Gallup polls Americans annually on different institutions and reading through the results is saddening. The percentage expressing confidence in Congress is 13% compared to 42% in the early 1970s but it’s not just politicans. Banks, police, the Supreme Court, newspapers, religion, public schools are all deeply unpopular. Surveys in the UK show a similar phenomenon.

One of the institutions that still has some respect is central banking. The Fed and others have worked hard for reputations as independent, professional and trustworthy. In turn, the public and politicians are looking to central banks for answers and to stimulate economies that need political leadership, not reckless monetary policy.

The problem is that central bankers are happy to oblige. Instead of pressing governments to fix the issues themselves, the Draghi’s, Carney’s and Bernanke’s of the world have been printing and launching experimental programs.

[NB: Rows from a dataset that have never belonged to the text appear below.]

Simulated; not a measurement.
{"formula": "LiTl3U2S6", "space_group": "C2/m", "property": "altermagnetism and spin splitting", "method": {"name": "r²SCAN+rVV10", "program": "dft", "known_error": "Its classing of a given order agreed with a second analysis for all 137 antiferromagnets in our tests, so it is as sure as the calculated order and structure."}, "notes": ["The values leave out spin–orbit coupling.", "The remaining notes are on the crystal's structure and ground state.", "A partly filled 5f shell has several states in r²SCAN, and a calculation can end in one that is up to 0.1 eV per atom above the lowest, with another gap and another ranking of the magnetic orders.", "The moments on uranium are the spins alone, without the orbital moment, which opposes the spin and is usually as large or larger. The real moments on uranium, and their order, may be quite different, or they may vanish.", "r²SCAN puts the filled 5f levels of uranium too high and the empty ones too low, which can close a gap.", "The ground state's two gaps alone don't show whether spin–orbit coupling has inverted the bands.", "r²SCAN+rVV10 can give a metal moments that are too large, or that the real one lacks, and can choose the wrong order."], "caution": "The crystal's structure or ground state is in some doubt; see the notes after the results.", "structure": {"cell": {"a": 6.895, "b": 11.962, "c": 7.759, "beta": 106.88}, "sites": [["Li", "2a", 0, 0, 0], ["Tl", "2d", 0, 0.5, 0.5], ["Tl", "4h", 0, 0.16, 0.5], ["U", "4g", 0, 0.3332, 0], ["S", "4i", 0.2788, 0, 0.8076], ["S", "8j", 0.2408, 0.1746, 0.2027]], "relaxed_in": "r²SCAN+rVV10", "starting_structure": "a calculated one from the Alexandria database"}, "values": {"is_altermagnet": false, "largest_spin_moment_within_a_sphere_μB": 1.91}, "ground_state": {"method": "r²SCAN+rVV10", "program": "dft", "energy_above_hull_meV_per_atom": 5, "magnetic_order": "antiferromagnetic", "kind_of_order_is_decided_in_this_method": false}, "notes_on_the_results": {"notes": ["In the calculated order, spins are parallel out to 6.90 Å, and opposed in all of the U–U pairs at 7.76 Å and in all at 7.78 Å. The real crystal's pattern can be another.", "It isn't an altermagnet, since a translation takes one spin's atoms to the other's, which makes the two spins' bands the same at every k-point. None of the orders that were searched is one.", "The remaining notes are on the crystal's structure and ground state.", "The magnetic order is undecided, since the lowest states are too close to rank with confidence.", "The ground state's bands, in r²SCAN+rVV10, touch or overlap only slightly, and that functional can close a real gap."]}}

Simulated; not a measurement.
{"formula": "BaCoIn4", "space_group": "Pmma", "property": "Bader charges", "method": {"name": "r²SCAN, with Bader's analysis of the density", "program": "our DFT code", "known_error": "In our tests on over 100 crystals, our DFT code's and VASP's mean charges of an element differed by 0.01 e in the median, and by about 0.3 e at most, in perchlorates, where our DFT code's match a calculation with all the electrons."}, "notes": ["Sites are numbered by element in the order of the structure's list, and are given only where an element's atoms differ by 0.05 e or more.", "A Bader charge is not an oxidation state: in a salt it's usually smaller, and in an alloy it also counts how the atoms share the space.", "Our own script averages the atoms' charges, and gives any maximum of the density on a bond between two like atoms of a non-metal or metalloid to those atoms.", "Electrons between the atoms, as in an electride, count as an atom's unless the density has a maximum there.", "The remaining notes are on the crystal's structure and ground state.", "r²SCAN puts the magnetic metals Cr, Fe and Co too low in energy beside many of their compounds, so one that has been made can seem unstable, most of all where that element is among its competing phases."], "caution": "The crystal's structure or ground state is in some doubt; see the notes after the results.", "values": {"mean_charges_e": {"Ba": 1.18, "Co": -0.5, "In": -0.17}, "charges_of_unlike_sites_e": {"In1": 0.04, "In2": -0.16, "In3": -0.28}, "mean_basin_volumes_Å3": {"Ba": 28.7, "Co": 17.1, "In": 26.5}}, "structure": {"cell": {"a": 8.6, "b": 4.341, "c": 8.121}, "sites": [["Ba", "2e", 0.25, 0, 0.4014], ["Co", "2e", 0.25, 0, 0.8327], ["In", "2a", 0, 0, 0], ["In", "2f", 0.25, 0.5, 0.0582], ["In", "4j", 0.0729, 0.5, 0.7165]], "relaxed_in": "r²SCAN", "starting_structure": "a calculated one from the Open Quantum Materials Database"}, "ground_state": {"method": "r²SCAN", "program": "our DFT code", "energy_above_hull_meV_per_atom": 163, "magnetic_order": "antiferromagnetic"}, "notes_on_the_results": {"notes": ["The remaining notes are on the crystal's structure and ground state.", "Only some starts reach its moments, and DFT often gives such a metal moments that the real one lacks, so this one's may not be real."]}, "run_times": {"this_property": ["Our DFT code, r²SCAN single point with Bader charges (24 atoms, 150 k-points, spin-polarised): 4.0 min on 16 vCPUs (Intel Xeon)."]}}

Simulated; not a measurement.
{"formula": "Rb2AgCdF6", "space_group": "I4/mmm", "property": "effective masses", "method": {"name": "r²SCAN without spin–orbit coupling or phonons, as the bare bands' conductivity masses, averaged over each edge's carriers at 300 K", "program": "The DFT code and BoltzTraP2 26.3.1"}, "notes": ["A carrier's mass is the harmonic mean over directions.", "The distance to the next band is the least at one k-point, among the states within 0.1 eV of the edge.", "The masses are averaged over magnetic domains.", "The moments are held in their order, which a real crystal may have lost at 300 K. Another order, even of nearly the same energy, can halve or double a heavy mass.", "Values are capped at 50 mₑ. A heavier mass is only rough, and the interpolation's noise can make it far too light.", "The remaining notes are on the crystal's structure and ground state.", "r²SCAN can choose the wrong magnetic order, or give one to a crystal that really has none."], "caution": "Some of these results are doubtful; see the notes after them.", "structure": {"cell": {"a": 6.117, "c": 9.185}, "sites": [["Rb", "4d", 0, 0.5, 0.25], ["Ag", "2a", 0, 0, 0], ["Cd", "2b", 0, 0, 0.5], ["F", "4e", 0, 0, 0.2659], ["F", "8h", 0.2432, 0.2432, 0]], "relaxed_in": "r²SCAN", "starting_structure": "a calculated one from the Alexandria database"}, "values": {"electron_mass_mₑ": 3.0, "electron_masses_by_direction_mₑ": {"in the ab plane": 2.0, "along c": "over 50"}, "electron_density_of_states_mass_mₑ": 6.5, "effective_density_of_conduction_states_at_300_K_per_cm3": 4.2e+20, "distance_to_the_next_conduction_band_of_its_spin_eV": 3.52, "hole_mass_mₑ": 1.2, "hole_masses_by_direction_mₑ": {"in the ab plane": 1.8, "along c": 0.75}, "hole_density_of_states_mass_mₑ": 1.4, "effective_density_of_valence_states_at_300_K_per_cm3": 4.1e+19, "distance_to_the_next_valence_band_of_its_spin_eV": 0.09}, "ground_state": {"method": "r²SCAN", "program": "dft", "energy_above_hull_meV_per_atom": 26, "magnetic_order": "antiferromagnetic"}, "notes_on_the_results": {"notes": ["Electrons: 2.02 mₑ in the ab plane and 160 along c, with a harmonic mean of 3.01. Their density-of-states mass, with all bands and valleys, is 6.51 mₑ. At the edge's own wavevector, the next band of its spin lies 4.83 eV higher. Among the states within 0.1 eV of the edge, that vertical distance falls to about 3.52 eV.", "The gap of these bands, 0.60 eV, is well under HSE06's, 2.27, so their edges may be other states than the real ones, or have other shapes.", "The magnetic cell is twice as large as the crystal's primitive cell. That folds the bands, so the next band can be the same one, brought from another wavevector.", "The remaining notes are on the crystal's structure and ground state.", "Without a U, the gap in r²SCAN of a compound with moments on an open d shell can be several times too narrow."], "on_the_method": {"known_error": "We have no test on magnets or on bands as narrow as its electrons', whose masses depend strongly on the functional, and whose real carriers often hop as small polarons."}}, "run_times": {"this_property": ["r²SCAN single point with band energies, 6 runs (20 atoms, 108 k-points, spin-polarised): from 10 s (bands at 1 k-point) to 60 s (bands at 320 k-points) on 16 vCPUs, summing to 4.1 min.", "BoltzTraP2, band interpolation and Boltzmann transport (20 atoms, 6 bands, 465 irreducible k-points): 4 s on 4 vCPUs (Intel Xeon).", "Together these used 66 vCPU-minutes."]}}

Instead of monitoring inflation, a simple mandate that central banks have had some success with over the past few decades, they’re being asked to monitor banks, housing, markets and the entire financial system. They being asked to look for bubbles. Some are being asked to manage reserves with central banks now investing in risky assets like stocks.

This is a grave error.

Sure, they might have a bit more success than politicians but very few central bankers and zero central banking institutions saw the crisis coming. Most of them still didn’t anticipate a recession in the days before Lehman collapsed.

Mark Carney

“The course of the U.S. economy and the ongoing turbulence in global financial markets – have evolved broadly in line with the Bank’s expectations,” Carney’s BOC wrote days before Lehman’s collapse.

This bubble is in central bank power. One day there will be another crisis that central banks didn’t see and can’t control. When it goes bad they’ll be blamed and chastised by the same politicians who empowered them and then another institution will begin to collapse.